URL normalization¶
seoslug normalizes URLs in a deterministic pipeline. The result is a clean, canonical URL that never changes for the same input.
The pipeline¶
URLs pass through these steps in order.
1. Scheme enforcement¶
If enforce_https is True, the scheme is set to https.
If False, the scheme from public_base_url is used.
http://example.com/page becomes https://example.com/page.
2. Host enforcement¶
The host is always set to canonical_host.
Host injection attacks are prevented.
https://evil.com/page becomes https://blog.example.com/page.
3. Path normalization¶
Paths are lowercased if lowercase_paths is True.
Duplicate slashes are collapsed if collapse_duplicate_slashes is True.
//Blog//My-Post// becomes /blog/my-post.
4. Trailing slash¶
The trailing slash policy is applied. Three modes are available: always, never, or preserve.
/blog/post/ becomes /blog/post.
5. Query parameter filtering¶
Tracking parameters are stripped if strip_tracking_params is True.
This removes UTM parameters, fbclid, gclid, and 60+ other tracking parameters.
The detrack library handles this step automatically.
If allowed_query_params is set, only those parameters are kept.
All other parameters are removed.
?utm_source=twitter&q=python&bad=1 becomes ?q=python.
Standalone use¶
You can use the URL normalizer without generating a full SEO payload.

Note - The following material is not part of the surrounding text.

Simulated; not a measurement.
{"formula": "CdRh2O4", "space_group": "Fd-3m", "property": "orbital make-up of the electronic states", "method": {"name": "r²SCAN, with Löwdin's projections of the states", "program": "our DFT code", "known_error": "In our tests on 61 crystals, our DFT code and VASP agreed within 0.05 eV on a centre and 1 point on a share nine times in ten, but another choice of orbitals often changes a share by 10 to 60% of itself, and typically moves a centre by 0.1 eV, or by 0.3 for an early metal's d and 0.7 for a metal's p."}, "notes": ["Our DFT code projects the states on free atoms' orbitals, made orthogonal by Löwdin's method, and our own script averages over energy, so counts and shares are approximate.", "A shell's centre is the mean energy of the middle 80% of its filled states, over all its element's atoms, and its marks are the means around their 10% and 90% points. Its count includes its share of the bonds, so a formally empty shell has one too.", "What a shell has below the lowest energy that is counted, as in the 2s bands of N, O and F, is left out, so its count can be short.", "In our tests against measurement (in arXiv:1505.05245 and arXiv:2007.11150), r²SCAN put the d states of Zn and Cd 1.6 to 3.2 eV too high.", "Energies are from the valence-band top, and states are counted down to −12 eV, or −17 for Cd 4d. A shell may have gaps between its marks, so its centre is a mean and needn't be a level. Weight in a distant band can pull a mark far out, and the centre too.", "The shares of the highest filled and the lowest empty state are means over any states that are degenerate with them. Those within 0.3 eV can differ, since a flatter band nearby can outweigh that state.", "The rest of the states lies in shells that aren't named, such as most elements' outer s, or in no orbital, as between the atoms. Most metals' empty p shells aren't projected on, so their neighbours' counts and shares take in part of that weight.", "The remaining notes are on the crystal's structure and ground state.", "The gap of an oxide of Zn, Cd, In or tetravalent Sn in r²SCAN is often half the real one."], "values": {"filled_shells": {"Cd 4d": {"electrons_per_atom": 9.9, "centre_eV": -8.1, "lower_mark_eV": -8.5, "upper_mark_eV": -5.9}, "Rh 4d": {"electrons_per_atom": 7.3, "centre_eV": -2.14, "lower_mark_eV": -6.2, "upper_mark_eV": -0.3}, "O 2p": {"electrons_per_atom": 5.0, "centre_eV": -4.56, "lower_mark_eV": -7.0, "upper_mark_eV": -1.5}}, "shares_within_0.3_eV_of_the_valence_band_top_percent": {"Rh 4d": 68, "O 2p": 28, "Cd 4d": 1, "the rest": 4}, "shares_within_0.3_eV_of_the_conduction_band_bottom_percent": {"Rh 4d": 53, "O 2p": 13, "the rest": 33}, "shares_of_the_highest_filled_state_percent": {"Rh 4d": 67, "O 2p": 32, "the rest": 1}, "shares_of_the_lowest_empty_state_percent": {"Rh 4d": 54, "O 2p": 10, "the rest": 36}}, "structure": {"origin_choice": 2, "cell": {"a": 8.795}, "sites": [["Cd", "8a", 0.125, 0.125, 0.125], ["Rh", "16d", 0.5, 0.5, 0.5], ["O", "32e", 0.2679, 0.2679, 0.2679]], "relaxed_in": "r²SCAN", "starting_structure": "a measured one from the Crystallography Open Database"}, "ground_state": {"method": "r²SCAN", "program": "our DFT code", "energy_above_hull_meV_per_atom": 0, "magnetic_order": "none"}, "run_times": {"this_property": ["Our DFT code, r²SCAN single point with density of states (14 atoms, 5×5×5 k-mesh, 11×11×11 k-mesh for the density of states): 8 s on 16 vCPUs (AMD EPYC)."]}}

from seoslug import normalize_public_url, normalize_path
# Normalize a full URL
url = normalize_public_url(
"http://evil.com//Blog/Post?utm_source=x",
config,
)
# Result: "https://blog.example.com/blog/post"
# Normalize just the path
path = normalize_path(
"//Blog//My-Post//",
URLPolicy(lowercase_paths=True),
)
# Result: "/blog/my-post"
Idempotency¶
URL normalization is idempotent. Normalizing an already normalized URL produces the same result.